1. Driver Qualifications: DOT standards help ensure that drivers employed by fleet companies are at least 21 years old and licensed, can understand traffic rules, are physically qualified to drive a commercial motor vehicle and have completed a driver road test.
 
2. Vehicle Maintenance: Fleet managers must ensure that vehicle parts and accessories, such as wheels, steering systems, frame, must be in safe and working order. Vehicle maintenance software can provide managers with preventative alerts and reports that can save fleet companies a ton of money each year in maintenance and repairs.
 
3. Safety Ratings: DOT’s safety requirements may differ by state.
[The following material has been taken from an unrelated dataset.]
{"formula": "chalcopyrite AgAlTe2(110) on a tetragonal AuI(001) substrate", "xc": "ML-r2SCAN+rVV10", "remark": "this method failed a lab check", "work of separation per unit area [J/m²]": 0.16}
{"formula": "(110) Rb2ZnGeTe4 surface", "sg": "I-42m", "xc": "ML-r2SCAN", "VBM depth below vacuum [eV]": 3.10}
{"formula": "(001) Ba2Sb2Se5 surface", "sg": "P21", "xc": "ML-r2SCAN", "E_surf [J/m²]": 0.27}
{"formula": "P2/c ScNbO4(110) on Fm-3m Na2Se(110)", "xc": "ML-r2SCAN+rVV10 with HSE06 band edges", "barrier height for holes going from the film to the substrate [eV]": -2.34}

Fleet managers should check their state’s DOT website for more information about local safety audit checklists. Safety analytics and reporting software are becoming an increasingly sought after resource as fleet managers are now capable of monitoring and evaluating their fleet based on the individual safety performance of their drivers.
 
4. Hours of Service: According to the Federal Motor Carrier Safety Administration (FMCSA), fleets must adhere to rules for both passenger-carrying and property-carrying commercial motor vehicle drivers. Fleet Managers are now required to install automated electronic logbooks (e-Logs) in all vehicles to more accurately track hours of service as well as save Fleet companies from the countless hours it takes to calculate each driver’s operating time. In addition to driving time limitations, guidelines also outline sleeper berth previsions and total on-duty time.
 
5. Financial Responsibility: In order to minimize company risk and maximize safety and financial management, both business owners and drivers must be properly insured.
 
6. Drug Program and Requirements: Regular employee drug and alcohol testing is integral to passing a DOT audit. A routine drug program that includes standardized training and testing programs must be implemented into company policy.
 
7. Parts and Accessories Needed for Safe Operation: This recommendation goes hand-in-hand with vehicle maintenance and safety analytics. In addition, vehicle parts must have a detailed record of repair and an itemized list of inspection dates.